A concise, engineer-friendly walkthrough of Databricks Lakehouse, Delta Tables, commits, reads, temporary storage, and DBFS.
Databricks is a unified data & AI platform built on Apache Spark that merges the best of data lakes and data warehouses into a Lakehouse. You store data once in low-cost cloud object storage and query it like a warehouse, run pipelines, stream processing, and build ML models on the same platform.
Object Storage + Delta (transactions) + Spark (compute) + Governance
A Delta Table is a set of Parquet files plus a _delta_log/ transaction log stored in your cloud object storage:
/path/to/table/
├─ part-0000.snappy.parquet
├─ part-0001.snappy.parquet
└─ _delta_log/
├─ 00000000000000000000.json
├─ 00000000000000000001.json
└─ ...
CREATE TABLE sales (region STRING, amount DOUBLE);
Stored under the workspace-managed path (e.g., dbfs:/user/hive/warehouse/).
CREATE TABLE sales
USING DELTA
LOCATION 'abfss://datalake@account.dfs.core.windows.net/bronze/sales';
Physically stored in your ADLS/S3/GCS path; catalog just points to it.
Readers list _delta_log/, apply actions from JSON (and checkpoints) to determine the active data files for the requested version, then read only those Parquet files.

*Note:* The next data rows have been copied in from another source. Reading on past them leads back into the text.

DFT results

Calculations on the intermetallic SrPtSn (10-10) surface (P-62m, No. 189) with PBEsol yield a specific surface energy of 0.86 J/m2.
With r2SCAN, we obtain for intermetallic KNaPt4Al8 (P3m1, No. 156) a D_calc of 5.86 g/cm^3, an E_coh per atom of 4.60 eV atom⁻¹ and a DOS at E_F of 0.351 per eV per atom.
Calculations on CsGa(SeO4)2 (R-3, No. 148) with r2SCAN+rVV10 yield a cell volume per atom of 15.6 Å³/atom.
Calculations on the lanthanum bismuth oxide LaBi3O6 (Ia-3, No. 206) with PBEsol yield a D_calc of 8.33 g/cm^3 and an energy relative to competing phases of 65 meV per atom.
With r2SCAN, we obtain for BiSbO4 (P2/c, No. 13) a ΔE_f of -1.45 eV atom⁻¹.
With r2SCAN, we obtain for the ruthenium boride Ru3B2 (P6_3/mmc, No. 194) a ΔE_f of -0.25 eV atom⁻¹.
With r2SCAN+D4, we obtain for Bi6MoO9Cl6 (Pc, No. 7) a bulk modulus K of 46 GPa.
With r2SCAN, we obtain for the (0001) surface of hafnium lead carbide Hf2PbC (P6_3/mmc, No. 194) a specific surface energy of 1.46 J/m2.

DBFS is a Databricks filesystem abstraction that lets you access cloud object storage with simple paths like /dbfs/mnt/datalake/ or dbfs:/mnt/datalake/. Mounts map to S3/ADLS/GCS; managed tables live under dbfs:/user/hive/warehouse/.
Object stores are flat key–value systems. Delta uses naming conventions and prefix listings to simulate directories. Example keys:
s3://bucket/sales/_delta_log/00000000000000000000.json
s3://bucket/sales/part-0001.snappy.parquet
The slashes in keys are just delimiters used for grouping in listings and UIs.